### What needs to be done:
In the text about balanced mutual funds, what share of its assets has Magnum Balanced Fund invested in non-convertible debentures?

This is one fund that will not give you sleepless nights. You may not get extraordinary returns here, but the fund's consistency since its launch in December 1999 and 15% annualised returns since launch make it a classic balanced fund. A glance at the fund's equity portfolio gives a different impression. Between 60% to 70% of total investments are in equity. This appears aggressive. But large caps constitute a major portion of the portfolio. The fund's exposure of 38 per cent in debt as of March 2007 reflects its optimism over the return potential in this space. The fund has gone for shorter maturity periods of its debt component with higher yield to maturity on the back of successive interest rate hikes. But over its tenure, the fund's track record has been inspiring. Cautious investors would like this portfolio.

Magnum Balanced Fund

This category beating performer is the conservative investor’s cup of tea. Launched in December 1995, Magnum Balanced Fund, has over the past year retained its equity allocations at broadly 65-85 per cent of its assets. The fund invests one-third of its equity portfolio in mid- and small-cap stocks and the rest in large-cap stocks. The portfolio is well-spread-out across sectors. IT continued to be the preferred sector, along with energy and industrial manufacturing. The top 10 stocks account for 32 per cent of the assets. In the latest portfolio, debt and money market instruments cornered 33 per cent. Taking advantage of the higher yields and spreads on corporate debt, the fund has invested close to 12 per cent of its assets in non-convertible debentures, with the rest in shorter-term debt.

Tata Balanced

Astute and agile stock picking and exposure to the right sectors at the right time makes Tata Balanced a worthwhile inclusion in your portfolio. This year, this outperformer has found itself near the head of the pack. A combination of low exposure to auto stocks, holdings in financial services and its long-term strategy in the basic-engineering, metals and energy space paid off. In the technology space, losses were minimised by astute stock picking and leveraging on smaller companies. By and large, the fund plays it safe and does not make any adventurous moves. This was not the case earlier though. Last year, when the market corrected, it got badly hit and lost 25 per cent in a single month (May 12-June 13, 2006). The outcome was a swift move to large caps from a dominant mid-cap portfolio. This was a well timed lesson because large caps began to rally soon after. Over the past one year, it has been doing well and frequently outperforms the average.

### Data segment:
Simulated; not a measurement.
{"formula": "La3BiSe6", "space_group": "Cmc2_1", "property": "surface energy and band edges", "of": {"face": "(1 1 0)", "termination": "Se, with La at 0.69 Å beneath it as cut"}, "method": {"name": "r²SCAN+rVV10 on a slab, with HSE06 for the band edges that are marked so", "program": "dft", "known_error": "In our tests on ten faces, ionisation energies were on average 0.4 eV off in HSE06 and 0.8 in r²SCAN, and up to 1.1 and 1.7 too low (MgO), and seven faces' affinities 0.3 and 0.4 eV off on average, and up to 0.9 and 1.2; the surface energy is untested."}, "notes": ["The band edges are the crystal's own, and leave out the face's states in the gap.", "The cut parts a slightly buckled plane of atoms, and a face that ends in the whole plane can have very different values.", "The cut breaks 11.8 La–Se (3.06 to 3.26 Å) and 3.0 Bi–Se (3.27 Å) bonds per nm², for the two new faces together.", "The slab is bare and stoichiometric. A learned potential (PET-OMat) chose its cut and starting positions, from which r²SCAN+rVV10 relaxed it, with its middle held. A reconstruction may have been missed.", "The remaining notes are on the crystal's structure and ground state.", "Without spin–orbit coupling, the gap in r²SCAN+rVV10 of a compound of Pb, Bi or Po can be far wider than the real one, as it is in PbTe and Bi₂Te₃.", "With spin–orbit coupling a gap in r²SCAN+rVV10 is usually too narrow, so it needn't be nearer the real one than the gap without."], "caution": "The crystal's structure or ground state is in some doubt; see the notes after the results.", "structure": {"cell": {"a": 11.533, "b": 14.451, "c": 7.329}, "sites": [["La", "4a", 0, 0.0972, 0], ["La", "8b", 0.185, 0.3992, 0.0965], ["Bi", "4a", 0, 0.324, 0.6147], ["Se", "4a", 0, 0.2675, 0.2442], ["Se", "4a", 0, 0.4919, 0.855], ["Se", "8b", 0.1645, 0.0303, 0.2957], ["Se", "8b", 0.1686, 0.2369, 0.8104]], "relaxed_in": "r²SCAN+rVV10", "starting_structure": "a calculated one from the Alexandria database", "slab": {"atoms": 60, "thickness_A": 27.0, "surface_cell": {"a": 7.33, "b": 9.24, "gamma": 90.0}}}, "values": {"surface_energy_J_per_m2": 0.65, "ionisation_energy_eV": 5.46, "electron_affinity_eV": 3.85, "ionisation_energy_hse06_eV": 5.68, "electron_affinity_hse06_eV": 3.65, "gap_at_face_eV": 1.44, "filled_surface_states_above_valence_top_eV": 0.16, "tensile_surface_stress_averaged_over_directions_N_per_m": 0.1, "outer_atoms_move_out_from_slab_middle_A": {"Se": -0.14}}, "ground_state": {"method": "r²SCAN+rVV10", "program": "dft", "energy_above_hull_meV_per_atom": 58, "magnetic_order": "none"}, "notes_on_the_results": {"notes": ["The values leave out spin–orbit coupling, which takes the crystal's gap from 1.61 to 1.34 eV, and can move both band edges.", "Another cut of this face gives 0.59 J/m².", "The remaining notes are on the crystal's structure and ground state.", "The ground state's band edges weren't searched for again with spin–orbit coupling, so its gap with that may be too wide."]}, "run_times": {"this_property": ["The learned potential PET-OMat, first guess at the structure, which DFT may not use (20 atoms): 14 s on 4 vCPUs (AMD EPYC).", "The learned potential PET-OMat, screening and relaxations of candidate slabs, 4 runs (at most 128 atoms): from 59 s (1 face) to 8.3 min (13 faces) on 16 vCPUs (AMD EPYC), summing to 14 min.", "r²SCAN+rVV10 relaxation in a fixed cell, 8 runs (cell with vacuum): from 61 s (60 atoms, 6 k-points, 4 steps) to 2.9 min (60 atoms, 6 k-points, 7 steps) on 16 vCPUs (Intel Xeon), summing to 16 min.", "r²SCAN+rVV10 single point, 22 runs: from 16 s (40 atoms, 4 k-points, cell with vacuum) to 19 min (120 atoms, 15 k-points, cell with vacuum) on 16 vCPUs (Intel Xeon), summing to 56 min.", "r²SCAN+rVV10 single point, 4 runs (20 atoms): from 38 s (3×3×3 k-mesh) to 69 s (30 k-points) on 4 vCPUs (Intel Xeon), summing to 3.4 min.", "r²SCAN+rVV10 single point (120 atoms, 15 k-points, cell with vacuum): 12 min on 32 vCPUs (Intel Xeon).", "r²SCAN+rVV10 single point with band energies, 4 runs (60 atoms, cell with vacuum): from 3.0 min (9 k-points, bands at 14 k-points) to 5.4 min (12 k-points, bands at 14 k-points) on 16 vCPUs (Intel Xeon), summing to 18 min.", "r²SCAN+rVV10 single point with band energies, 2 runs (20 atoms, bands at 1 k-point): 36 s (16 k-points) and 45 s (3×3×3 k-mesh) on 4 vCPUs (Intel Xeon).", "HSE06 single point with band energies (20 atoms, 16 k-points, bands at 3 k-points): 37 s on 32 vCPUs (AMD EPYC).", "HSE06 single point, 4 runs (40 atoms, cell with vacuum): from 2.4 min (4 k-points) to 9.1 min (6 k-points) on 16 vCPUs (Intel Xeon), summing to 18 min.", "Together these used 40 vCPU-hours.", "These runs were for 8 cuts of its faces together."]}}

### Task result:
Close to 12 per cent.